Aim of the exercise:
For the data below, restate word for word only the lines from the line containing "ZrNbTc2 in Fm-3m;" through the line containing "SnSc₄S₂ in I4₁/amd;", both ends included.
- - - - -
InYTe₃ in Cmc2₁; r2SCAN+rVV10; E_form: -1.03 eV per atom
HfBr in R3̄m; DFT-r2SCAN; E_form: -1.10 eV per atom
rock-salt SrO in Fm-3m; r2SCAN+rVV10; E_form: -3.05 eV per atom; vs expt.: formation enthalpy = -592 kJ/mol (NaCl type, 298 K)
defect chalcopyrite zinc indium selenide; r2SCAN+rVV10; E_form: -0.74 eV per atom
Pt₂KTe₃ in R3̄m; r2SCAN+rVV10; E_form: -0.64 eV per atom
Pd₂RuTa in I4/mmm; DFT-r2SCAN; E_form: -0.29 eV per atom
ZrNbTc2 in Fm-3m; DFT-r2SCAN; E_form: -0.43 eV per atom
NiTh₃ in Cmcm; r2SCAN+rVV10; E_form: -0.21 eV per atom
Zn₄RuY₂ in P4/nmm; DFT-r2SCAN; E_form: -0.43 eV per atom
Mg₂BiO₄ in C2/m; DFT-r2SCAN; E_form: -2.04 eV per atom
Zn₄AuZr in P6/mmm; DFT-r2SCAN; E_form: -0.30 eV per atom
SnSeS in P21/c; r2SCAN+rVV10; E_form: -0.38 eV per atom
NbMg₂N₃ in C2/c; r2SCAN+rVV10; E_form: -1.28 eV per atom
SnSc₄S₂ in I4₁/amd; r2SCAN+rVV10; E_form: -1.38 eV per atom
Nb₂Ba₃O₈ in C2/c, treated as non-magnetic; DFT-r2SCAN; E_form: -3.16 eV per atom
thallium antimony ditelluride (TlSbTe₂) in R3̄m; DFT-r2SCAN; E_form: -0.26 eV per atom
Nd₅Ge₃C in C2/m; DFT-r2SCAN; E_form: -0.78 eV per atom
Sr3Cu2Ge3 in Pnma; DFT-r2SCAN; E_form: -0.50 eV per atom
ordered Hg₀.₂Cd₀.₈S in R3m; optB86b-vdW; E_form: -0.54 eV per atom
antifluorite magnesium methanide; DFT-HSE06; E_form: 0.23 eV per atom
Ca2Ni6As5 in C2/m; DFT-r2SCAN; E_form: -0.53 eV per atom
In₂Hg₃S₆ in R3; DFT-r2SCAN; E_form: -0.45 eV per atom
In₃SbS₆ in P2₁/m; r2SCAN+rVV10; E_form: -0.63 eV per atom
Ba3W2O9 in R-3c; DFT-r2SCAN; E_form: -2.92 eV per atom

Crystal	Space group	Case	Functional	Directionally averaged hole effective mass (harmonic mean) [m_e]	Strain energy [meV/atom]	Mean in-plane stress σ∥ (positive = tensile) [GPa]
monoclinic AlGaN2	#8	(001)-plane biaxial strain: -2%	GGA-PBE	0.601	10.55	-7.624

First-principles data

We ran HSE on Ba2HfO4 (I4/mmm) and found that its calculated smallest direct gap is 5.05 eV and its calculated electronic band gap E_g with SOC included is 4.85 eV. When CoCr5Ga3 (P4/nmm) is calculated with r²SCAN, the magnetic moment per atom is 0.0 Bohr magnetons per atom. When the (111) surface of Fe5Si3 (P4/mmm) is calculated with r²SCAN, the work function is 4.5 eV. We ran r²SCAN on Mo11Si5 (Fmm2) (no spin) and found that its volume is 15 Å3/atom. We ran diffusion Monte Carlo on cohesion (with LDA's fixed nodes) on AsBe2N3 (Cmc2_1) and found that its E_coh (DMC) is 4.78 eV/atom. When Mg2NiP2 (Immm) is calculated with r2SCAN+rVV10, the formation energy is -0.4 eV/atom. When F4Fe (Fdd2) is calculated with r2SCAN+U, the ferromagnetic stabilization energy relative to the lowest competing magnetic order is -10 meV per magnetic atom. We ran r²SCAN on N2OZr2 (Immm) and found that its volume is 14 Å3/atom. When Co2NbSn (I4/mmm) (double counting: fixed, bands: pbesol, kelvin: 600) is calculated with PBEsol+DMFT at 600 K with a fixed double counting, the minimum of the magnetic-ion character at the VBM and at the CBM (DMFT, 0 if gapless or if the gap is set by a wide band) is 0.00 %. When Ge3Pt (C2/m) is calculated with r²SCAN, the mass per unit volume is 8.77 g/cm^3, the decomposition energy (negative if stable) is 43 meV per atom, the cohesive energy per atom is 4.54 eV/atom and the N(E_F) is 0.14 per eV per atom. We ran r2SCAN+rVV10 on NbScSe4 (P1) (remark: the magnetic order is undecided) and found that its magnetic moment per atom is 0.1 Bohr magnetons per atom. We ran PBEsol+DMFT at 600 K with a fixed double counting on FeRu3 (P6_3/mmc) and found that its minimum of the magnetic-ion character at the VBM and at the CBM (DMFT, 0 if gapless or if the gap is set by a wide band) is 0.00 %. When BP3N6 (C2) is calculated with r²SCAN, the formation energy is -0.3 eV/atom. We ran r2SCAN+rVV10 on Y2Rh3AuCd2 (P-4m2) and found that its volume is 18 Å3/atom. When Hf6N5 (P6_3/mcm) is calculated with r²SCAN, the mass per unit volume is 13.42 g/cm^3, the cohesive energy per atom is 7.18 eV/atom and the N(E_F) is 0.256 per eV per atom. We ran r²SCAN on δ-H2Y and found that its magnetic moment per atom is 0.0 Bohr magnetons per atom. We ran r²SCAN on La2ScN3 (P-3m1) and found that its magnetic moment per atom is 0.0 Bohr magnetons per atom. When F9O7Sb5 (P1) is calculated with HSE, the magnetic moment per atom is 0.0 Bohr magnetons per atom. When As2Te3 (R-3c) is calculated with r2SCAN+D4, the volume is 30 Å3/atom. Experimentally, As2Te3 (C2/m) has a volume of 28.25 Å³/atom (diffraction). When FeIn4Si5 (P3m1) is calculated with r²SCAN, the volume is 21 Å3/atom. We ran r²SCAN on Fe3Li4Na9O27Ti5Zr3 (P1) and found that its energy gain of the lowest magnetic state found (collinear or noncollinear) over the trial's own order is 0.0 meV per magnetic atom, its energy gain of noncollinear order at fixed geometry is 0.0 meV per magnetic atom, its energy gain of noncollinear order over the lowest collinear state is 0.0 meV per magnetic atom, its noncoplanar energy gain ΔE vs. the lowest collinear or coplanar spin arrangement is 0.0 meV per magnetic atom, its energy of the FM state above the lowest magnetic order (collinear or noncollinear) is 131 meV per magnetic atom and its magnetization allowing for noncollinear spins is 0.10 T. When Mg2Sc2Te5 (C2/m) is calculated with r2SCAN+rVV10, the volume is 30 Å3/atom. When F12KLi3Ti2 (R-3) is calculated with r²SCAN, the formation energy is -3.4 eV/atom. We ran r²SCAN on CoAl4 (Cmmm) and found that its bulk modulus is 119 GPa.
- - - - -
Solution for this exercise:
ZrNbTc2 in Fm-3m; DFT-r2SCAN; E_form: -0.43 eV per atom
NiTh₃ in Cmcm; r2SCAN+rVV10; E_form: -0.21 eV per atom
Zn₄RuY₂ in P4/nmm; DFT-r2SCAN; E_form: -0.43 eV per atom
Mg₂BiO₄ in C2/m; DFT-r2SCAN; E_form: -2.04 eV per atom
Zn₄AuZr in P6/mmm; DFT-r2SCAN; E_form: -0.30 eV per atom
SnSeS in P21/c; r2SCAN+rVV10; E_form: -0.38 eV per atom
NbMg₂N₃ in C2/c; r2SCAN+rVV10; E_form: -1.28 eV per atom
SnSc₄S₂ in I4₁/amd; r2SCAN+rVV10; E_form: -1.38 eV per atom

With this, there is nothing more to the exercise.